Return, unchanged, every line starting at the one with "DFT-PBEsol gives Hf3Zr3N4O6" and running through the last line of the material below, with nothing else added.

▶

Simulation summary

DFT-PBE gives Hf2SiN4 (Cc) a hole effective mass (harmonic mean over directions) of 2.083 mₑ.
DFT-PBE predicts that InAl3O6 (R-3) (R-3 order with 50% unlike pairs) (remark: doubtful) has a hole effective mass (harmonic mean over directions) of 1.998 mₑ.
DFT-PBE gives BSbO4 (P6_422) (remark: doubtful) a hole effective mass (harmonic mean over directions) of 2.650 mₑ.
DFT-PBEsol predicts that HZO (R-3m) (with the lattice vectors of HfTiO4) has a hole effective mass (harmonic mean over directions) of 0.695 mₑ.
DFT-PBE predicts that Cs2AgBiIBr5 (I4mm) (at 4 GPa) has a hole effective mass (harmonic mean over directions) of 0.298 mₑ.
DFT (LDA) predicts that Al7Ga2P3As6 (Cm) (-3% uniaxial strain along [100]) has a hole effective mass (harmonic mean over directions) of 0.231 mₑ.
Experimentally, TiO2 (anatase, I41/amd) has a hole mass of 0.8 m_e. DFT-PBE predicts that titanium dioxide(B) has a hole effective mass (harmonic mean over directions) of 3.767 mₑ.
DFT-r2SCAN predicts that NaAsNBr (R3m) (with the lattice vectors of NaAsNCl) has a hole effective mass (harmonic mean over directions) of 0.631 mₑ.
revTPSS gives SrPbTi2O6 (Pmm2) (remark: doubtful) a hole effective mass (harmonic mean over directions) of 0.946 mₑ.
PBE+U gives HfSnSi2O8 (Immm) a hole effective mass (harmonic mean over directions) of 1.652 mₑ.
DFT-PBEsol gives Na3AlCSe (Ima2) (+1% biaxial strain in the (001) plane) (remark: doubtful) a hole effective mass (harmonic mean over directions) of 1.686 mₑ.
DFT-PBE predicts that Ge3ZrSn2O9 (P-3m1) has a hole effective mass (harmonic mean over directions) of 1.814 mₑ.
DFT-r2SCAN predicts that B3P2As (I-4m2) (uniaxial strain ε = +1% along [100]) has a hole effective mass (harmonic mean over directions) of 0.258 mₑ, an E_strained − E_unstrained of 1.357 meV atom⁻¹ and a uniaxial stress (tension positive) of 3.640 GPa.
r2SCAN+rVV10 gives Mg2TiGeO6 (R3) a hole effective mass (harmonic mean over directions) of 1.592 mₑ.
DFT-r2SCAN gives In3GaAlP5 (Imm2) (applied [100]–[010] shear of +3.6%) a hole effective mass (harmonic mean over directions) of 0.229 mₑ, an E_strained − E_unstrained of 2.627 meV atom⁻¹ and a shear component of the stress tensor of 0.995 GPa.
In experiments on unstrained CsPbBr3 (Pnma), the hole mass is 0.26 m_e (angle-resolved photoelectron spectroscopy). LAK gives cesium lead bromide (Pm-3m) (with the lattice vectors of CsHgBr3) a hole effective mass (harmonic mean over directions) of 0.129 mₑ.
DFT-PBE predicts that Ba2TiSnO6 (P4/mmm) (-3% (110) biaxial strain) has a hole effective mass (harmonic mean over directions) of 1.134 mₑ and an average in-plane normal stress (+ tensile, − compressive) of -10.82 GPa.
RPBE+D3 gives In2SeS (Pmn2_1) (6 GPa) a hole effective mass (harmonic mean over directions) of 0.243 mₑ.
r2SCAN+D4 gives ZnAl2SiO6 (P-3m1) (4.5 GPa) a hole effective mass (harmonic mean over directions) of 1.404 mₑ.
vdW-DF-cx predicts that Sc2Ge2Se5 (P-3m1) has a hole effective mass (harmonic mean over directions) of 0.612 mₑ.
DFT-PBE predicts that Mg3Zr2O7 (I4/mmm) has a hole effective mass (harmonic mean over directions) of 1.942 mₑ.
DFT-r2SCAN predicts that β-cadmium indium selenide (I-4) has a hole effective mass (harmonic mean over directions) of 0.332 mₑ.
DFT-PBEsol gives Hf3Zr3N4O6 (Cm) (applied [001]–[100] shear of +2.25%) (remark: doubtful) a hole effective mass (harmonic mean over directions) of 1.359 mₑ.
DFT-PBE predicts that Y2OTe2 (P-6m2) has a hole effective mass (harmonic mean over directions) of 0.565 mₑ, an isotropic shear modulus μ (Hill approximation) of 21.05 GPa, a Young's modulus E in the Hill approximation of 56.43 GPa, a C11 of 96.71 GPa and a C12 of 50.56 GPa.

◀

Reply to the task
DFT-PBEsol gives Hf3Zr3N4O6 (Cm) (applied [001]–[100] shear of +2.25%) (remark: doubtful) a hole effective mass (harmonic mean over directions) of 1.359 mₑ.
DFT-PBE predicts that Y2OTe2 (P-6m2) has a hole effective mass (harmonic mean over directions) of 0.565 mₑ, an isotropic shear modulus μ (Hill approximation) of 21.05 GPa, a Young's modulus E in the Hill approximation of 56.43 GPa, a C11 of 96.71 GPa and a C12 of 50.56 GPa.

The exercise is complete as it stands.